» **WHAT IS NEEDED**
According to the interview with Leonardo Ulian that opens the page, in which village did the artist originate?
(PAGE EXTRACT)
Multimedia artist Leonardo Ulian’s work
includes his stunning “Technological Mandala” series, in which he precisely arranges tiny electrical and computer components to create colorful and symmetrical mandalas. In Hindu and Buddhist cultures, a mandala is a geometric and spiritual artwork representing the universe and is used in meditation. In this interview, Leonardo discusses his background, artwork, and inspiration for blending technological and ephemeral themes.—Mary Wilson, Managing Editor
MARY: Where were you born and how long have you lived in London?
LEONARDO: I come from a little village called Ruda, situated in the northeast region of Italy, Friuli-Venezia Giulia. I have lived in London since 2004.
Technological Mandala 17: Electronic components, copper wire, paper, 72 cm x 72 cm, 2013 (closeup). (Photo courtesy of Leonardo Ulian)
MARY: I understand you started out pursuing a degree in micro-electronics, then trained as a graphic designer before earning a fine arts degree. Can you tell me about your education and what made you turn your training toward the arts?
LEONARDO: My first attempt to do art was more related to the activity of just making things. Since I was very young, I always liked to play with hammers, nails, pieces of wood, and other bits and pieces in order to make my own little toys. But more than anything else, I liked to open old radios to see what was hiding inside.
(End PAGE EXTRACT)
(THE DATA)
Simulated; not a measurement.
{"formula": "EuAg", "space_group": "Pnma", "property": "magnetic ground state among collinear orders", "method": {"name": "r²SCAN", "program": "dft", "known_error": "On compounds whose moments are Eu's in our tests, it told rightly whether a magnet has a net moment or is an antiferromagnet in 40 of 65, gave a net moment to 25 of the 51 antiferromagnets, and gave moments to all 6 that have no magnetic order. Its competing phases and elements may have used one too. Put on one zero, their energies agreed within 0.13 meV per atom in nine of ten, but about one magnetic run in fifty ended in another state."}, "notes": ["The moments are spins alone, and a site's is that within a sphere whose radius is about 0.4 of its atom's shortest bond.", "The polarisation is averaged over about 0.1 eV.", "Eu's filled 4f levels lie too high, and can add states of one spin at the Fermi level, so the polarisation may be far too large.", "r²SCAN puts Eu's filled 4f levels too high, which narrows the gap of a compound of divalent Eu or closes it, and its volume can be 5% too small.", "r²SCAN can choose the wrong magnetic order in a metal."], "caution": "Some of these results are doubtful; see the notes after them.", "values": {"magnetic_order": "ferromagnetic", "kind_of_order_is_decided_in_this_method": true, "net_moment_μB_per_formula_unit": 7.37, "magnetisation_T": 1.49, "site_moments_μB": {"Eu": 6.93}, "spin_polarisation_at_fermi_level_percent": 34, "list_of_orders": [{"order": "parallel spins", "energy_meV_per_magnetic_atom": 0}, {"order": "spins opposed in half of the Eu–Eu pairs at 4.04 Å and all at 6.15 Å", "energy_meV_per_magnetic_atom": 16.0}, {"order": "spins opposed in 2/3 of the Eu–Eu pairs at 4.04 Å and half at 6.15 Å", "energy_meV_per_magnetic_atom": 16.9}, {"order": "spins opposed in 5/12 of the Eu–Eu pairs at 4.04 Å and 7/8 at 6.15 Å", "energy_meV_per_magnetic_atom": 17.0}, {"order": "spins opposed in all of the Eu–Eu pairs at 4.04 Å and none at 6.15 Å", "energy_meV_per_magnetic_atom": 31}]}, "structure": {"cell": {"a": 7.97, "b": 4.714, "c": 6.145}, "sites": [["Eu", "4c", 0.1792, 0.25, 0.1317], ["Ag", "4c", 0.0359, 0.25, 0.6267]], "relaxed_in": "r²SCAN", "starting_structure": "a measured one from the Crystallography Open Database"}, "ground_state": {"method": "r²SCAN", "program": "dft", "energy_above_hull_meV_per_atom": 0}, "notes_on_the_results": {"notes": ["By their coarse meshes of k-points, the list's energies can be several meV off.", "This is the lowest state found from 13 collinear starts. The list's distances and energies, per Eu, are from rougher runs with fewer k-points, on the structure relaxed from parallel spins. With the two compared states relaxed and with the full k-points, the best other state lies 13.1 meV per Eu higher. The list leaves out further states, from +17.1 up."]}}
(End THE DATA)
» **RESULT BELOW**
Ruda, in the Friuli-Venezia Giulia region of northeast Italy.